It was a tough choice this year, Parkite George Maalouf said at the Kimball Junction library Tuesday.
This election day, the most important thing to him is elected officials’ honesty, at the national level.
“I feel when I talk to people about elections, they don't really have facts that they use to support their choices. It’s more about how they feel.” he told KPCW. “I don't feel like that's a good way of electing our officials.”
Maalouf voted early, like most of Summit County, but had driven his son to the polls so he could vote in person.
And as of Nov. 4, county clerks had received 19,983 ballots. And the last time they counted this year, there were 29,750 registered voters in Summit County.
Just 700 of the early ballots were from in-person voters, so Summit County demonstrated a clear preference for using mail ballots this year.

And if the mail-in voters are at all similar to in-person voters, they were most motivated by national issues this year.
“I mean, that's the number one issue. Do like direction of where our country's headed or not?,” one Coalville voter said. They voted for Trump and preferred not to be named.
Another self-described Trump "fan," Santiago Salazar, visited the polls on his lunch break.
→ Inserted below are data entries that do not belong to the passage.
A fitted model's guesses for known or invented materials:

[ML-r²SCAN] Mg3Be on amorphous Al2O3 with 7 O/nm² between them (remark: a learned potential made the glass; this method failed a lab check): gate electrode EWF = 3.3 eV
[ML-r²SCAN] V3Mo on amorphous Al2O3 with 4.5 O/nm² between them (remark: a learned potential made the glass; this method failed a lab check): gate electrode EWF = 4.2 eV
[ML-r²SCAN] Ti3Zr on amorphous ZrO2 (remark: a learned potential made the glass; this method failed a lab check): gate electrode EWF = 3.7 eV
[ML-r²SCAN] crystalline MgNb on amorphous Al2O3 with 7 O/nm² between them (remark: a learned potential made the glass; this method failed a lab check): gate electrode EWF = 3.3 eV
[ML-r²SCAN] a-Al2O3 covered by crystalline HfZrN2, interfacial oxygen 2 nm⁻² (remark: a learned potential made the glass; this method failed a lab check): gate electrode EWF = 3.9 eV
[ML-r²SCAN] Si3Pt on amorphous HfSiO4 (remark: a learned potential made the glass; this method failed a lab check): gate electrode EWF = 4.2 eV
[ML-r²SCAN] a-ZrO2 covered by crystalline HfIrC2 (remark: a learned potential made the glass; this method failed a lab check): gate electrode EWF = 4.2 eV
[ML-r²SCAN] a-ZrO2 covered by SiRu (remark: a learned potential made the glass; this method failed a lab check): gate electrode EWF = 4.1 eV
{"formula": "Na4FeBr6F", "sg": "F-43m", "xc": "ML-r²SCAN+U+rVV10", "energy separation to the next valence band of the same spin [eV]": 0.01}
{"formula": "CoF3Fr", "sg": "Pm-3m, cubic", "xc": "ML-r²SCAN+U and HSE06", "reflectance R (hν < E_g)": 0.056}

A fitted model's guesses:

ML-r2SCAN+rVV10 with HSE06 band edges run on cubic LaP(100)/cubic MnS(100) heterointerface finished: valence-band edge of LaP above that of MnS = 0.69 eV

His friend was attempting to vote in Summit County but lives in Salt Lake City, and voters must vote in their county of residence. Their no. 1 issue is the economy.
"The no overtime tax ... the way the economy is going," Salazar said. "Everything's so damn expensive; it's ridiculous."
Summit County usually votes blue, and any Republicans tend to be concentrated on the rural eastside. Still, KPCW met single-issue voters at the Coalville polls who expressed a preference for Democrat positions: their priorities included women’s reproductive rights and marijuana legalization.

Pinebrook resident Tim Grizzell had three key issues: immigration, border security and women’s rights. He hopes "we decide it quickly, and it's not contested."
20-year-old Parkite Kyra Dossa voted for the first time this year.
“I feel very, very strongly about women's reproductive rights and women,” she told KPCW outside the Kimball Junction library. “It doesn't even matter who you're voting for, but I think you should vote—if you don't, you're not being heard.”
That’s despite describing herself as “not very political.” Dossa says she came to the polls because she had a clear idea of who she wanted for president and senate.
By noon Nov. 5, Summit County clerks had received 610 votes from polling stations, with more on the way.